Lately I have been thinking alot about motion compensation inspired forward reprojection schemes, both for current console generation level hardware and for the next generation cone traced engine plans.

For the current generation, I think a reasonable approach is to store and track image macrotiles, just like mpeg does, at say 8x8 pixel granularity. The rasterizer (preferablly an octree hybrid point-splatting/polygon renderer) would be designed to be very effecient at culling scene geometry down to this fine level of granularity. Tiles, once generated, are reused across frames and projected on the GPU, which can render them quite easily as simple quads with a relatively simple pixel shader filter. To handle depth edges, I would render each tile as two quads, one covering the near-pixels, the other the far-pixels. (otherwise these edges will result in large stretched quads, rather than two small quads which move apart) The tiles would be managed with a caching policy, with weights assigned to the number of correct pixels the tiles provide each frame.
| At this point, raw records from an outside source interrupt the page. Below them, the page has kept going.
Computed values

According to DFT (r2SCAN), Ti₂Ba₃GeO₉ (space group #8) has a density of 6.40 g/cm³, an energy above competing phases of 48 meV/atom and a cohesive energy of 6.05 eV/atom. According to DFT (r2SCAN), HfK₂S₂F₂ (space group #12) has a density of 3.99 g/cm³, an energy above competing phases of -58 meV/atom and a cohesive energy of 4.88 eV/atom. According to DFT (r2SCAN), ZnRuTh₂ (space group #225) has a density of 11.27 g/cm³, an energy above competing phases of 191 meV/atom, a cohesive energy of 5.15 eV/atom and a states at Fermi level of 0.73 per eV per atom. At the DFT (r2SCAN) level, Re₂HfSi (space group #225) shows a density of 15.85 g/cm³, an energy above competing phases of 509 meV/atom, a cohesive energy of 6.65 eV/atom and a states at Fermi level of 0.87 per eV per atom. At the r2SCAN+rVV10 level, ordered InSe₀.₅S₀.₅ (space group #160) shows a density of 5.07 g/cm³, an energy above competing phases of 13 meV/atom and a cohesive energy of 3.44 eV/atom. At the DFT (r2SCAN) level, InTiPd₂ (space group #225) shows a density of 9.51 g/cm³, an energy above competing phases of -26 meV/atom, a cohesive energy of 4.44 eV/atom and a states at Fermi level of 0.84 per eV per atom. According to DFT-PBE, CsSn2Ta3O10 (space group Amm2) has a density of 7.10 g/cm³ and a cohesive energy of 6.27 eV/atom. According to DFT (r2SCAN), Ti4B4CN (space group R-3m) has a density of 4.77 g/cm³, an energy above competing phases of 61 meV/atom, a cohesive energy of 6.80 eV/atom and a states at Fermi level of 0.27 per eV per atom. At the r2SCAN+rVV10 level, Ga₂LiSbSe₂ (space group #119) shows a density of 4.75 g/cm³, an energy above competing phases of 64 meV/atom and a cohesive energy of 3.35 eV/atom. At the DFT (r2SCAN) level, Tl₂Hg₂Sr (space group #139) shows a density of 10.00 g/cm³, an energy above competing phases of 45 meV/atom, a cohesive energy of 1.67 eV/atom and a states at Fermi level of 0.44 per eV per atom. According to r2SCAN+rVV10, Sr₂C₇P (space group #2) has a density of 3.13 g/cm³, an energy above competing phases of 17 meV/atom, a cohesive energy of 6.53 eV/atom and a states at Fermi level of 0.22 per eV per atom. At the r2SCAN+rVV10 level, SnNbSb (space group #69) shows a density of 8.43 g/cm³, an energy above competing phases of 15 meV/atom, a cohesive energy of 4.59 eV/atom and a states at Fermi level of 0.30 per eV per atom. At the r2SCAN+rVV10 level, MoNa₃O₃N (space group #8) shows a density of 3.02 g/cm³, an energy above competing phases of 20 meV/atom and a cohesive energy of 4.55 eV/atom. According to optB86b-vdW, BaTe3 (space group P-421m) has a density of 6.30 g/cm³ and an energy above competing phases of -19 meV/atom. At the DFT (r2SCAN) level, ScPd2Be2Al (space group Cmmm) shows a density of 5.88 g/cm³, an energy above competing phases of 80 meV/atom, a cohesive energy of 4.52 eV/atom and a states at Fermi level of 0.58 per eV per atom. According to r2SCAN+rVV10, ordered TlI₀.₂₅Cl₀.₇₅ (space group #229) has a density of 7.28 g/cm³, an energy above competing phases of 41 meV/atom and a cohesive energy of 2.90 eV/atom. At the DFT (r2SCAN) level, MnMoB₂ (space group #38) shows a density of 7.49 g/cm³, an energy above competing phases of 8 meV/atom, a cohesive energy of 5.80 eV/atom and a states at Fermi level of 0.22 per eV per atom. According to DFT (r2SCAN), CaGeN₂ (space group #33) has a density of 4.31 g/cm³, an energy above competing phases of 9 meV/atom and a cohesive energy of 4.68 eV/atom. At the DFT (r2SCAN) level, CaYPd4Au2 (space group Pmm2) shows a density of 10.80 g/cm³, an energy above competing phases of 64 meV/atom, a cohesive energy of 4.40 eV/atom and a states at Fermi level of 0.31 per eV per atom. According to DFT (r2SCAN), Ga₂TlCu (space group #129) (nonmagnetic calculation) has a density of 8.56 g/cm³, a cohesive energy of 2.88 eV/atom and a states at Fermi level of 0.319 per eV per atom. According to r2SCAN+rVV10, ZrBe₂N₂ (space group #164) has a density of 5.37 g/cm³, an energy above competing phases of 181 meV/atom, a cohesive energy of 5.94 eV/atom and a states at Fermi level of 0.12 per eV per atom. According to DFT (LDA), CaBaP (space group #62) has a density of 3.46 g/cm³ and a states at Fermi level of 0.60 per eV per atom. According to DFT (r2SCAN), Mg2Cd (space group Cmcm) has a density of 4.18 g/cm³, an energy above competing phases of 16 meV/atom, a cohesive energy of 1.57 eV/atom and a states at Fermi level of 0.30 per eV per atom. At the DFT (r2SCAN) level, BiLi₅O₅ (space group #12) shows a density of 4.65 g/cm³, an energy above competing phases of 0 meV/atom and a cohesive energy of 3.99 eV/atom.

Computed values

compound	space group	case	functional	remark	result	experiment
tetragonal LuGaN$_2$	P4/mmm	-	PBEsol	doubtful	DOS near E$_F$ (about ±0.2 eV) 0.081 states/eV per atom	-
tetragonal GeY$_2$S$_4$	I$\bar{4}$m2	-	LDA	-	harmonic average of the effective mass of holes over crystal directions 0.457 m0	-
orthorhombic CsCo$_2$NbO$_6$	Pmn2$_1$	-	PBE+U	-	cell volume per atom 18.5 Å3/atom	-
PtNiAl3	P3m1	at 12 GPa	TPSS	-	cell volume per atom 13.9 Å3/atom	-
orthorhombic Ti$_3$VSi$_2$Ge$_2$	Pmmm	-	PBE	-	DOS near E$_F$ (about ±0.2 eV) 0.678 states/eV per atom	-
monoclinic Hf$_2$TiN$_3$	C2/c	-	LDA	doubtful: it includes the strain energy of another functional's geometry	energy per atom referenced to the Immm atomic arrangement -1.001 meV atom⁻¹	-
Ge3Sn	P3m1	-	PBE	-	lowest optical phonon frequency at Γ (imaginary shown as negative) 43.15 cm⁻¹	-
monoclinic In$_4$AlN$_5$	C2/m	-2% equibiaxial strain in (001)	GFN1-xTB (tight binding)	-	cell volume per atom 13.2 Å3/atom	-
hexagonal GaN	P6$_3$/mmc	at p = 10 GPa	LDA	-	isotropic shear modulus μ (Hill approximation) 102.2 GPa; VRH Young's modulus 267.4 GPa; elastic tensor component C$_{11}$ 435.8 GPa; elastic tensor component C$_{12}$ 251.0 GPa; elastic tensor component C$_{13}$ 149.8 GPa	GaN (P63mc) at ambient pressure: shear modulus = 123 GPa (isotropic average of measured elastic constants); GaN (wurtzite, P63mc) at ambient pressure: Young's modulus = 287 GPa
monoclinic In$_4$Ga$_4$SSe$_7$	Pm	uniaxial strain ∥ [010]: -1.2%	r2SCAN+D3(BJ)	-	longest In bond length in the first coordination shell 2.616 Å; average transverse strain 0.300 %	-
trigonal GeSi$_3$C$_3$Sn	P3m1	at p = 3 GPa	rev-vdW-DF2	-	volumetric change -3.370 %	-
InGaP2	P3m1	+0.8% biaxial strain in the (0001) plane	HSE06@PBE	-	calculated bandgap 1.10 eV	InGaP2 (phase not stated): band gap = 1.83 eV (p-type layer in tandem cell)
triclinic Hf$_3$ZrO$_8$	P1	[010], [001] shear strain component = +2.25%	SevenNet-0 (machine-learned potential)	-	E$_{strain}$ 1.583 meV atom⁻¹; σ$_{shear}$ 1.909 GPa	-
rhombohedral BiInGa$_2$O$_6$	R3	-	MACE-MPA-0+D3(BJ) (machine-learned potential)	-	bulk modulus B 147 GPa	-
cubic BP	-	+1.5% equibiaxial strain in (001)	GFN1-xTB (tight binding)	-	E$_{strain}$ 5.562 meV atom⁻¹; mean biaxial stress (tension positive) 4.859 GPa	-
HfNbCN	P3m1	-	PBE	-	enthalpy of formation -1.07 eV/atom	-
orthorhombic CoAg$_3$	Pmmm	-	PBE	without LO-TO splitting	maximum zone-center phonon frequency (no LO-TO splitting) 195 cm⁻¹	-
Ga2B2N3P	Pmm2	-	LDA	-	calculated smallest direct gap 1.434 eV	-
CrVCN	P4/mmm	-	MACE-MPA-0 (machine-learned potential)	-	elastic tensor component C$_{44}$ 109.7 GPa; isotropic Poisson ratio (VRH) 0.283; longitudinal wave velocity of the polycrystalline aggregate 8.645 km s⁻¹; aggregate shear-wave velocity V$_S$ 4.758 km s⁻¹; Debye temperature from elastic constants 775.2 K	-
GaBNP	P3m1	at 1.5 GPa	r2SCAN+rVV10	-	DOS near E$_F$ (about ±0.2 eV) 0.136 states/eV per atom	-
monoclinic Tl$_2$Y$_2$S$_3$O	Pm	-1% equibiaxial strain in (001)	PBE	-	harmonic average of the effective mass of holes over crystal directions 0.434 m0; E$_{strain}$ 1.739 meV atom⁻¹; mean biaxial stress (tension positive) -1.112 GPa	-
tetragonal Co$_2$GeSi$_2$	I4/mmm	-	PBEsol	-	theoretical density 6.030 g/cm3; mean NN distance 2.374 Å; a-axis lattice constant 3.818 Å; c lattice constant 9.318 Å; mean bond length between the Co site and its 4 nearest neighbours 2.232 Å	-
CuSbTe2	P-4m2	-	PBE+D3(BJ)	-	enthalpy of formation 0.21 eV/atom	-
SnSi3Se8	P-4	-	PET-MAD-S 1.6 (machine-learned potential)	-	isotropic shear modulus μ (Hill approximation) 12.93 GPa; VRH Young's modulus 32.67 GPa; elastic tensor component C$_{11}$ 40.92 GPa; elastic tensor component C$_{12}$ 2.62 GPa; elastic tensor component C$_{13}$ 25.53 GPa; elastic tensor component C$_{33}$ 40.42 GPa	-
orthorhombic CsCu$_2$Cl$_3$	Cmcm	+4.5% biaxial strain parallel to (001), zero out-of-plane strain	PBE	-	electron effective mass 0.43 m0	-
tetragonal SrTiO$_3$	P4mm	-	SevenNet-l3i5+D3(BJ) (machine-learned potential)	-	enthalpy of formation -3.24 eV/atom	SrTiO3 (cubic, Pm-3m): formation enthalpy = -1670.7 kJ/mol (298 K)
CsAlSe2	Fd-3m	-	MACE-MPA-0 (machine-learned potential)	-	lowest optical phonon frequency at Γ (imaginary shown as negative) -118.9 cm⁻¹	-
orthorhombic Ir$_2$NiCoAl$_4$	Cmmm	-	SevenNet-0 (machine-learned potential)	-	isotropic shear modulus μ (Hill approximation) 39.61 GPa; VRH Young's modulus 111.8 GPa	-
tetragonal MgMoO$_4$	I4$_1$/amd	lattice fixed to that of MgCrO$_4$	TPSS	-	calculated smallest direct gap 3.670 eV	unstrained MgMoO4 (C2/m): band gap = 4.97 eV (single crystal, optical absorption edge)
cubic Mn$_3$SnN	Pm$\bar{3}$m	lattice fixed to that of Mn$_3$GaN	HSE06	doubtful: the run may have ended in a false, metastable or unconverged electronic or spin state	maximum local spin moment 0.843 μB	unstrained Mn3SnN (T1 tetragonal (c/a > 1)): ordered moment = 3.5 μB (for Mn, Mn(III) site, approximate, preliminary data, neutron diffraction)
monoclinic AlBNSb	Cm	ε = -2.25% along [010], all other strain components zero	vdW-DF-cx	-	DOS near E$_F$ (about ±0.2 eV) 0.325 states/eV per atom	-
bct Sn	I4/mmm	-	PET-OMAD-S (machine-learned potential)	-	bulk modulus B 53 GPa	bulk modulus = 56.65 GPa (body-centered tetragonal, high-pressure phase, extrapolated to zero pressure, diamond anvil XRD)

First-principles data

ThCr2Si2-type Ru2BaAs2, r²SCAN geometry / r²SCAN + Boltzmann transport with a constant mean free path (remark: this method missed its lab check) / ordinary low-field Hall coefficient RH for B ∥ a at 295 K (negative for electrons): 6.30 ×10⁻¹⁰ m³/C / low-field ordinary Hall coeff. (295 K, B ∥ c, n-type negative): -4.24 ×10⁻¹⁰ m³/C / 295 K ordinary Hall coeff. (low field, avg. over directions, − for electrons, + for holes): 2.79 ×10⁻¹⁰ m³/C
NbNiAs2 (Pnma), r2SCAN structure, axes b < a < c / LAK + Boltzmann transport with a constant mean free path (remark: the same calculation in r2SCAN missed its lab check) / ordinary low-field Hall coefficient RH for B ∥ a at 295 K (negative for electrons): 6.33 ×10⁻¹⁰ m³/C / normal Hall coefficient at 295 K (low field along b, negative for n-type conduction): 2.75 ×10⁻¹⁰ m³/C / low-field ordinary Hall coeff. (295 K, B ∥ c, n-type negative): -1.64 ×10⁻¹⁰ m³/C / 295 K ordinary Hall coeff. (low field, avg. over directions, − for electrons, + for holes): 2.48 ×10⁻¹⁰ m³/C
cubic AlLa3 (Pm-3m), r²SCAN geometry / r²SCAN + Boltzmann transport with a constant mean free path (remark: this method missed its lab check; the lattice has imaginary phonons at 295 K in one or more functionals) / ordinary RH (295 K, B → 0): -1.04 ×10⁻¹⁰ m³/C
tetragonal AlPt3 (P4/mbm), r²SCAN geometry / HSE06 + Boltzmann transport with a constant mean free path (remark: the same calculation in r2SCAN missed its lab check; the mean Hall coefficient's sign depends on the scattering that is assumed) / ordinary low-field Hall coefficient RH for B ∥ a at 295 K (negative for electrons): -1.51 ×10⁻¹⁰ m³/C / low-field ordinary Hall coeff. (295 K, B ∥ c, n-type negative): -0.436 ×10⁻¹⁰ m³/C / 295 K ordinary Hall coeff. (low field, avg. over directions, − for electrons, + for holes): -1.15 ×10⁻¹⁰ m³/C
orthorhombic Sn2Li7 (Cmmm), crystal structure from r2SCAN, cell edges c, a, b in order of increasing length / r²SCAN + Boltzmann transport with a constant mean free path (remark: this method missed its lab check; a component's sign depends on the scattering that is assumed; so anisotropic that a polycrystal's value can lie far from the mean) / ordinary low-field Hall coefficient RH for B ∥ a at 295 K (negative for electrons): -7.55 ×10⁻¹⁰ m³/C / normal Hall coefficient at 295 K (low field along b, negative for n-type conduction): -7.61 ×10⁻¹⁰ m³/C / low-field ordinary Hall coeff. (295 K, B ∥ c, n-type negative): -18.3 ×10⁻¹⁰ m³/C / 295 K ordinary Hall coeff. (low field, avg. over directions, − for electrons, + for holes): -11.1 ×10⁻¹⁰ m³/C
hexagonal Cu3Pt9B5 (P-62m), r²SCAN geometry / r²SCAN+SOC + Boltzmann transport with a constant mean free path (remark: the same calculation in r2SCAN missed its lab check; the mean Hall coefficient's sign depends on the scattering that is assumed; so anisotropic that a polycrystal's value can lie far from the mean) / ordinary low-field Hall coefficient RH for B ∥ a at 295 K (negative for electrons): -7.29 ×10⁻¹⁰ m³/C / low-field ordinary Hall coeff. (295 K, B ∥ c, n-type negative): 12.1 ×10⁻¹⁰ m³/C / 295 K ordinary Hall coeff. (low field, avg. over directions, − for electrons, + for holes): -0.833 ×10⁻¹⁰ m³/C
tetragonal Ga8CoLu2 (P4/mmm), r²SCAN geometry / LAK + Boltzmann transport with a constant relaxation time (remark: the same calculation in r2SCAN missed its lab check on Hall coefficients for a constant mean free path; so anisotropic that a polycrystal's value can lie far from the mean) / ordinary low-field Hall coefficient RH for B ∥ a at 295 K (negative for electrons): -0.875 ×10⁻¹⁰ m³/C / low-field ordinary Hall coeff. (295 K, B ∥ c, n-type negative): -3.59 ×10⁻¹⁰ m³/C / 295 K ordinary Hall coeff. (low field, avg. over directions, − for electrons, + for holes): -1.78 ×10⁻¹⁰ m³/C
orthorhombic AgCa (Cmcm), geometry optimized at the r²SCAN level, axis convention a < c < b / r²SCAN + Boltzmann transport with a constant mean free path (remark: this method missed its lab check; a component's sign depends on the scattering that is assumed) / ordinary low-field Hall coefficient RH for B ∥ a at 295 K (negative for electrons): 0.172 ×10⁻¹⁰ m³/C / normal Hall coefficient at 295 K (low field along b, negative for n-type conduction): -0.330 ×10⁻¹⁰ m³/C / low-field ordinary Hall coeff. (295 K, B ∥ c, n-type negative): -1.53 ×10⁻¹⁰ m³/C / 295 K ordinary Hall coeff. (low field, avg. over directions, − for electrons, + for holes): -0.564 ×10⁻¹⁰ m³/C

Old invalidated tiles would then be evicted to make way for new tile generation.

The resulting image will have a small number of error regions that then need to be corrected - some pixels won't be hit by any previous tiles for new regions of the scene revealed by camera motion and occlusion changes. If you also track motion vectors for the tiles, you can have some regions that need to be invalidated because of animation. In some cases moving tiles will happen to project into an occlusion gap but are actually behind something else in the scene (false occlusion). For a static scene, you can treat the result of the forward projection as a conservative z-buffer. Animation errors can be handled then by simply not projecting stored tiles that have too much animation error. A coarse z-pyramid rendering can then reliably identify new screen tiles which need to be regenerated.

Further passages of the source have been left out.